Most of the sites like Ancestry, Rootsweb etc. simply pull info from public domain sources and then try to charge you to unlock the content. A little patience can save you money and get you more accurate information. Good luck in your search.

paul1217's photo
Mon 01/30/12 06:49 PM




sounds one sided,, have u ever botherd to inquire why men would go out for fun outside the marriage? He may not be getting d needed attention he used to get before they were married, and u know, when children sets in, womens love tends to shift to the children. Making the man with no option. Though not justifiable..


Ok here is where I step in and you get to see my head blow off.

Where in the world can one person in a marriage relationship with children, blame another person in that marriage for "not getting enough attention?" A woman's love does NOT shift from her husband to her children. HER responsibilities shifts to the children. That is all. And if the male person in this marriage feels neglected he needs to grow the fu@k up.

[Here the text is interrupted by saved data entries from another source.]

DFT results

| Crystal | Symmetry | Case | lab value | Functional | Calculated E$_{g}$^dir [eV] |
|---|---|---|---|---|---|
| CS2 | P42/mnm | at 1.5 GPa | - | rVV10 | 2.385 |
| C2I4O2Pt2 | C2/c | -0.8% biaxial strain in the (010) plane | - | r2SCAN+SOC | 1.802 |
| alpha-AgGaO2 | R-3m | - | AgGaO2 (Pna21): band gap 2.2 eV (powder) | HSE | 3.422 |
| AsO$_{8}$Sc$_{2}$V | I$\bar{4}$ | +2% strain along [001], no Poisson relaxation | - | DSH | 5.480 |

He helped with the conception of those children, his responsiblities do not stop there. His responsiblities do not stop at bringing home the bacon. But on many occasions it does and the woman feels overwhelmed. MEN and WOMEN always have options, the problem they take the EASY way out and look for the FUN option. AND you can quote me, "Life is not always fun when you are raising children in a marriage." Fun comes back AFTER the kids are grown and have left the home. Sheesh. A mature, responsible person will understand this.





I realize that this may be the case in many situations and I am aware that in the majority of cases it is probably the male to blame. The problem is that this is one of the reasons that the men who do not fall into this category have such a difficult time in the dating world.

When my ex was pregnant she had complications that required her to be on absolute bed rest. During this time, I worked, took care of the house, made dinner, did the laundry and then drove 45 minutes to see my ex who had to stay with her parents so there was someone to take care of her while I was working.

After our daughter was born, my ex would take care of her while I was working, and the minute I came home she would hand me my daughter and take a needed break. An hour later she would ask me what was for dinner, so I would cook the meal, clean up, do laundry and go put my daughter to sleep. Then I would pass out, so I could start again the next day. This went on for about 4 months while my ex recovered from an emergency c section. After she regained a little of her strength she came down with Epstein Barr and was exhausted for another month. When she finally recovered from that she walked out because she was " Tired of being stuck home all the time with no money"

Not saying that some men are not swine, but this is a dating site, how about giving the rest of us a fighting chance? happy frustrated



absolutely, some men mature after marriage and some dont,,


Marriage had nothing to do with my maturing. Every man and every woman either mature and take responsibility for their actions or they don't. Why is it that if a man who was married is mature, it was the marriage (or the woman) that caused the maturity. If the man matures is it necessarily the woman's achievement for making him mature? And if he doesn't mature it has to be his fault.

Some men mature before they get married, some men take responsibility for and provide for their children, because it is the right thing to do and that is the way they were raised.

Maturity is probably more of a result of the man, or woman's, upbringing than the contribution of their spouse.